The number of trials which are cancelled or delayed because either the Crown Prosecution Service or the police are "not ready" is far from acceptable. In West Yorkshire alone, 11 per cent of trials in the year to March 2005 had to be dropped. Across England and Wales as a whole 28 per cent of hearings, a total of 784,000, were either delayed or declared ineffective at an annual cost to the taxpayer of £173 million.
The report on this scandalous situation from the National Audit Office lists a series of failings, ranging from files being mislaid or incomplete to failure to give priority to urgent cases and a lack of preparation before hearings.
No organisation gets everything right all the time.
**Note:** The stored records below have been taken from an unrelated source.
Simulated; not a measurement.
{"formula": "Mg2Ni2H5", "space_group": "P4/mmm", "property": "relaxed structure and formation energy", "method": {"name": "r²SCAN", "program": "dft", "known_error": "On compounds other than oxides and halides in our tests, it missed measured formation enthalpies by 0.06 eV per atom and volumes by 1.6% on average. Its competing phases and elements may have used any of our builds. Put on one zero, their energies agreed within 0.13 meV per atom in nine of ten, but about one magnetic run in fifty ended in another state."}, "notes": ["A learned potential took the relaxation's first steps, and DFT finished it. No distortion of lower symmetry was looked for, except any that an order of spins or orbitals brings, so the crystal may be unstable against one.", "The hull is built from a list of measured and predicted phases of these elements, in the same method. Most of those were relaxed by a learned potential and then loosely by DFT, which in a few left the potential's cell as it was.", "In our tests the cohesive energies of 22 transition metals missed by 0.4 eV per atom on average, and a compound carries its elements' errors in proportion.", "The states at the Fermi level are averaged over about 0.1 eV.", "The formation energy leaves out zero-point energy, which matters with so much hydrogen.", "A label such as Mg1 counts that element's sites, in the structure's order.", "The formation energy is relative to hcp Mg, ferromagnetic fcc Ni and H₂ molecules.", "Our list of phases has no other structure of this formula, so none was compared."], "structure": {"cell": {"a": 3.217, "c": 6.831}, "sites": [["Mg", "1a", 0, 0, 0], ["Mg", "1b", 0, 0, 0.5], ["Ni", "2h", 0.5, 0.5, 0.2396], ["H", "1c", 0.5, 0.5, 0], ["H", "4i", 0, 0.5, 0.2844]], "relaxed_in": "r²SCAN", "before_relaxation": {"source": "a calculated one from the Alexandria database", "space_group": "P4/mmm", "cell": {"a": 3.256, "c": 6.827}, "sites": [["Mg", "1a", 0, 0, 0], ["Mg", "1b", 0, 0, 0.5], ["Ni", "2h", 0.5, 0.5, 0.2414], ["H", "1c", 0.5, 0.5, 0], ["H", "4i", 0, 0.5, 0.2842]]}}, "values": {"formation_energy_eV_per_atom": -0.206, "energy_above_hull_meV_per_atom": 38, "cohesive_energy_eV_per_atom": 2.92, "band_gap_eV": 0.0, "states_at_fermi_level_per_eV_per_atom": 0.13, "unenhanced_sommerfeld_coefficient_mJ_per_K2_per_mol_of_atoms": 0.3, "density_g_per_cm3": 4.02, "volume_Å3_per_atom": 7.85, "magnetic_order": "none", "dimensions_of_bonding": 3, "is_polar": false, "nearest_neighbours_Å": {"Ni–H": 1.64, "Mg–H": 2.18}, "neighbours": {"Mg1": "12 H (4 at 2.27 and 8 at 2.52 Å) [MgH₁₂ cuboctahedron]", "Mg2": "8 H at 2.18 Å [distorted MgH₈ cube]", "Ni": "5 H at 1.64 Å [NiH₅ square pyramid]", "H1": "2 Ni at 1.64 Å (180° apart) and 4 Mg at 2.27 Å", "H2": "2 Ni at 1.64 Å (158° apart) and 4 Mg (2 at 2.18 and 2 at 2.52 Å)"}, "shortest_distances_of_other_pairs_Å": {"Mg–Ni": 2.8, "Mg–Mg": 3.22, "Ni–Ni": 3.22}, "lowest_mixture_of_other_formulas": [{"formula": "Mg2NiH4", "space_group": "C2/c", "share_of_atoms": 0.518, "formation_energy_eV_per_atom": -0.297, "structure_is_from": "the Materials Project"}, {"formula": "MgNi2H3", "space_group": "Cmce", "share_of_atoms": 0.37, "formation_energy_eV_per_atom": -0.201, "structure_is_from": "OQMD"}, {"formula": "MgNi2H6", "space_group": "Fm-3m", "share_of_atoms": 0.111, "formation_energy_eV_per_atom": -0.139, "structure_is_from": "our own calculations"}], "energy_above_that_mixture_meV_per_atom": 38}, "notes_on_the_results": {"notes": ["Through its 12 H, Mg1 shares faces with 6 Mg and 8 Ni, and corners with 12 Mg. Through its 8 H, Mg2 shares faces with 2 Mg, edges with 4 Mg and 8 Ni, and corners with 8 Mg. Through its 5 H, Ni shares faces with 4 Mg, edges with 4 Mg, and corners with 5 Ni (Ni–H–Ni 158 to 180°).", "The relaxed crystal is itself among the listed phases, one from Alexandria.", "No lower state came from starting with parallel or opposed spins."]}, "run_times": {"relaxation_and_ground_state": ["The learned potential PET-OMat, first guess at the structure, which DFT may not use (9 atoms): 12 s on 4 vCPUs (AMD EPYC).", "r²SCAN single point, 10 runs: from 3 s (9 atoms, 128 k-points, spin-polarised) to 15 s (18 atoms, 256 k-points, spin-polarised, light settings) on 4 vCPUs, summing to 68 s.", "r²SCAN single point (18 atoms, 216 k-points, spin-polarised, light settings): 3 s on one H100 GPU.", "r²SCAN relaxation (9 atoms, 512 k-points, 9 steps): 13 s on 4 vCPUs (Intel Xeon 6975P-C).", "r²SCAN relaxation (9 atoms, 1,210 k-points, 6 steps): 5 s on 16 vCPUs (AMD EPYC 9R45).", "r²SCAN single point with band energies (9 atoms, 576 k-points, bands at 277 k-points): 14 s on 4 vCPUs (Intel Xeon Platinum 8488C).", "Together these used 8.5 vCPU-minutes and 3 s of an H100."]}}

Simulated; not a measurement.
{"formula": "TiFeAs", "space_group": "P-62m", "property": "relaxed structure and formation energy", "method": {"name": "r²SCAN", "program": "dft", "known_error": "On magnetic metals in our tests, it missed measured formation enthalpies by 0.08 eV per atom and volumes by 2% on average. Its competing phases and elements may have used one too. Put on one zero, their energies agreed within 0.13 meV per atom in nine of ten, but about one magnetic run in fifty ended in another state."}, "notes": ["A learned potential took the relaxation's first steps, and DFT finished it. No distortion of lower symmetry was looked for, except any that an order of spins or orbitals brings, so the crystal may be unstable against one.", "The hull is built from a list of measured and predicted phases of these elements, in the same method. Most of those were relaxed by a learned potential and then loosely by DFT, which in a few left the potential's cell as it was.", "In our tests the cohesive energies of 22 transition metals missed by 0.4 eV per atom on average, and a compound carries its elements' errors in proportion.", "The states at the Fermi level are averaged over about 0.1 eV.", "A label such as As1 counts that element's sites, in the structure's order.", "r²SCAN puts the magnetic metals Cr, Fe and Co too low in energy beside many of their compounds, so one that has been made can seem unstable, most of all where that element is among its competing phases. In our tests, the formation energies of CoSb, Co₂P, Zr₂Co, HfCo₂, FeGe, FeSi and Cr₃Si lay about 0.1 to 0.2 eV per atom above measured ones, but those of Pt's alloys with Cr or Fe (CrPt₃, FePt, FePt₃ and Fe₃Pt) lay about as far below.", "r²SCAN can give a metal moments that are too large, or that the real one lacks, and can choose the wrong order."], "caution": "Some of these results are doubtful; see the notes after them.", "structure": {"cell": {"a": 6.434, "c": 3.492}, "sites": [["Ti", "3f", 0.4066, 0, 0], ["Fe", "3g", 0.7438, 0, 0.5], ["As", "1a", 0, 0, 0], ["As", "2d", "1/3", "2/3", 0.5]], "relaxed_in": "r²SCAN", "before_relaxation": {"source": "a calculated one from the Materials Project", "space_group": "P-62m", "cell": {"a": 6.44, "c": 3.459}, "sites": [["Ti", "3f", 0.4067, 0, 0], ["Fe", "3g", 0.7432, 0, 0.5], ["As", "1a", 0, 0, 0], ["As", "2d", "1/3", "2/3", 0.5]]}}, "values": {"formation_energy_eV_per_atom": -0.678, "energy_above_hull_meV_per_atom": 28, "cohesive_energy_eV_per_atom": 4.75, "band_gap_eV": 0.0, "states_at_fermi_level_per_eV_per_atom": 0.48, "unenhanced_sommerfeld_coefficient_mJ_per_K2_per_mol_of_atoms": 1.13, "density_g_per_cm3": 7.11, "volume_Å3_per_atom": 13.91, "magnetic_order": "antiferromagnetic", "kind_of_order_is_decided_in_this_method": true, "net_moment_μB_per_formula_unit": 0.0, "dimensions_of_bonding": 3, "is_polar": false, "nearest_neighbours_Å": {"Fe–As": 2.4, "Ti–As": 2.62}, "neighbours": {"Ti": "5 As at 2.62 Å, 6 Fe (2 at 2.78 and 4 at 2.88 Å) and 4 Ti at 3.38 Å", "Fe": "4 As (2 at 2.40 and 2 at 2.43 Å), 6 Ti (2 at 2.78 and 4 at 2.88 Å) and 2 Fe at 2.86 Å [FeAs₄ tetrahedron, angles 93 to 116°]", "As1": "6 Fe at 2.40 Å and 3 Ti at 2.62 Å [AsFe₆Ti₃ tricapped trigonal prism]", "As2": "3 Fe at 2.43 Å and 6 Ti at 2.62 Å [AsFe₃Ti₆ tricapped trigonal prism]"}, "lowest_mixture_of_other_formulas": [{"formula": "TiAs", "space_group": "P6_3/mmc", "share_of_atoms": 0.667, "formation_energy_eV_per_atom": -1.06, "structure_is_from": "the Materials Project"}, {"formula": "Fe", "share_of_atoms": 0.333}], "energy_above_that_mixture_meV_per_atom": 28}, "notes_on_the_results": {"notes": ["Through its 5 As, Ti shares edges with 6 Ti and 6 Fe, and corners with 10 Ti (Ti–As–Ti 120 to 136°) and 6 Fe. Through its 4 As, Fe shares edges with 6 Ti and 2 Fe, and corners with 6 Ti and 10 Fe (Fe–As–Fe 93 to 140°).", "The formation energy is relative to ω-Ti (lower in r²SCAN than its usual form), ferromagnetic bcc Fe and black As (not its usual form).", "Another structure of this formula, one built by analogy with a form of TiNiAs, in space group Pnma, lies 10 meV per atom above the crystal.", "The relaxed crystal is itself among the listed phases, one from the Materials Project, and the Materials Project or the COD lists a sample in its space group.", "A non-collinear magnetic order, of which none was calculated, is likely to be lower.", "In its magnetic order, a distortion shifts atoms by up to 0.02 Å, which is averaged out in the structure that is given."]}, "run_times": {"relaxation_and_ground_state": ["r²SCAN single point, 7 runs (9 atoms): from 9 s (112 k-points, spin-polarised) to 69 s (896 k-points, spin-polarised) on 4 vCPUs, summing to 3.8 min.", "r²SCAN single point, 12 runs (18 atoms, spin-polarised): from 9 s (198 k-points, light settings) to 52 s (360 k-points) on 16 vCPUs, summing to 4.9 min.", "r²SCAN relaxation, 3 runs (spin-polarised): from 11 s (9 atoms, 396 k-points, 6 steps) to 98 s (18 atoms, 144 k-points, 7 steps) on 16 vCPUs (AMD EPYC), summing to 2.5 min.", "r²SCAN single point, 2 runs (9 atoms, spin-polarised, light settings): 67 s (396 k-points) and 78 s (432 k-points) on 4 vCPUs (Intel Xeon).", "r²SCAN single point with band energies (18 atoms, 360 k-points, bands at 183 k-points, spin-polarised): 76 s on 16 vCPUs (AMD EPYC).", "Together these used 2.7 vCPU-hours."]}}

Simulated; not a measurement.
{"formula": "Y6P2TeSe3", "space_group": "C2/m", "property": "optical response and colour of a metal", "method": {"name": "r²SCAN", "program": "dft", "known_error": "In our tests on 21 metals, its reflectance near 633 nm missed the measured one by 4 percentage points in the median, but by 19 to 28 in copper, TiN and AuAl₂, and in an earlier test by 38 in VN."}, "notes": ["The spectrum is that of independent particles, without local fields or spin–orbit coupling. The free electrons' damping isn't calculated, but taken as 0.1 eV. The transitions between bands are smeared by 0.1 eV, and their lifetimes, which would smooth peaks and dips, are left out.", "A reflectance is a flat surface's at normal incidence, and the colour is that of its mirror reflection in daylight. They and ε are means over polarisations. The film is free-standing and has that mean ε, and the sunlight is AM1.5G. The sphere is far smaller than the wavelength, and a value for a range is a mean over photon energy. The dip is the lowest clear local minimum from 390 to 750 nm, and its place is only rough.", "The lowest plasmon is taken as the first energy at which ε₁ rises through zero with an ε₂ under 2, or under 5 if that zero is sharp. The strongest peak of energy loss can lie far higher."], "values": {"unscreened_plasma_energy_of_free_electrons_eV": 2.67, "least_unscreened_plasma_energy_over_polarisations_eV": 1.89, "polarisation_of_plasmon_and_onset": "in the direction in which the crystal conducts best", "lowest_plasmon_eV": 2.07, "interband_onset_eV": null, "width_of_clear_window_above_plasmon_eV": 0.0, "reflectance_percent": {"450 nm": 19, "550 nm": 12, "633 nm": 34, "650 nm": 39}, "permittivity_at_633_nm": {"ε1": -0.91, "ε2": 3.1}, "dip_in_reflectance": {"wavelength_nm": 540, "reflectance_percent": 11}, "interband_ε2": {"0.5 eV": 42, "0.75 eV": 48, "1 eV": 20, "1.25 eV": 8.5, "1.5 eV": 5.2, "2 eV": 2.8, "3 eV": 3.2, "5 eV": 8.3}, "plasmonic_quality_−ε1/ε2_at_633_nm": 0.29, "colour_CIELAB": {"L*": 47, "a*": 26, "b*": -5, "C*": 27}, "sunlight_absorbed_by_an_opaque_piece_percent": 51, "daylight_through_a_10_nm_film_percent": 78, "width_of_hyperbolic_range_eV": 0.0, "absorption_of_a_small_sphere_in_water_um2_per_um3": {"400 to 700 nm": 19, "700 to 1350 nm": 18}, "mean_interband_ε2_from_800_to_2500_nm": 26}, "structure": {"cell": {"a": 17.898, "b": 4.089, "c": 8.269, "beta": 103.05}, "sites": [["Y", "4i", 0.1731, 0, 0.572], ["Y", "4i", 0.1752, 0, 0.1139], ["Y", "4i", 0.4889, 0, 0.7257], ["P", "4i", 0.3318, 0, 0.663], ["Te", "2a", 0, 0, 0], ["Se", "2c", 0, 0, 0.5], ["Se", "4i", 0.3384, 0, 0.1637]], "relaxed_in": "r²SCAN", "starting_structure": "a calculated one from the Alexandria database"}, "ground_state": {"method": "r²SCAN", "program": "dft", "energy_above_hull_meV_per_atom": 27, "magnetic_order": "none"}, "notes_on_the_results": {"notes": ["The free electrons' plasma energy is 2.67 eV (3.5 along b, 2.3 at 15° from a and 1.9 at 28° from c). The plasmon is given for light polarised in the direction in which the crystal conducts best. With the transitions between bands, the lowest plasmon lies at 2.07 eV, where that polarisation's ε₁ rises through zero and ε₂, with the free electrons' part, is 1.4.", "Up to 8 eV, the mean ε₂ of the transitions between bands has a local peak of 8.6 at 5.8 eV. For light polarised in the direction in which the crystal conducts best, the ε₂ of the transitions between bands is already over 1 at 0.3 eV, the lowest energy that is looked at, so no onset is given. It is over 1 at the plasmon, so no clear window, in which it would stay under 1, opens there.", "At 633 nm, by axis, ε is −1.6 + 4.9i perpendicular to the ab plane, −1.0 + 1.7i along b and −0.06 + 2.8i along a. Depending on the polarisation, the reflectance runs from 24 to 39%, a contrast of 15 points.", "Between 0.5 and 5 eV, a small sphere of it in water absorbs with its most prominent peak at 1.75 eV, where its cross-section for each volume is 56 μm² per μm³ and ε is −3.3 + 2.1i for the polarisation that absorbs most. The sphere's plasmon needs ε₁ near −3.5 and a small ε₂.", "From 6.31 eV to 6.99 eV, ε₁ is negative for one polarisation and positive for another, and that is the widest of several such stretches. But to count as hyperbolic it has to be larger in size than ε₂ in both, and no such range is 0.05 eV wide. Within that stretch it comes nearest at 6.86 eV, where ε is −0.40 + 7.1i along b and 0.42 + 7.3i at 32° from c."]}, "run_times": {"this_property": ["r²SCAN single point with independent-particle optics (12 atoms, 240 k-points, 120-point k-mesh for the optics, 184 bands, k·p interpolation between the k-points): 43 s on 16 vCPUs (AMD EPYC)."]}}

Errors occur even in the best-regulated business, but surely seldom on this sort of scale. The percentage of failures is shocking, particular when it's considered what is at stake here.
Not only is there a serious risk that guilty people will get away with their crime because the case against them fails to proceed, but innocent people might suffer too by being kept waiting until their case comes to trial.
Delays can take a terrible toll on people's lives - as in the case of 43-year-old Philip Tidswell, from Queensbury, who last year hanged himself after being falsely accused of raping a mentally-ill man. It was shameful that the CPS took a full two months to decide there was no case to answer.
The CPS needs to take the National Audit Office's recommendations on board immediately to avoid any further tragedies of this sort.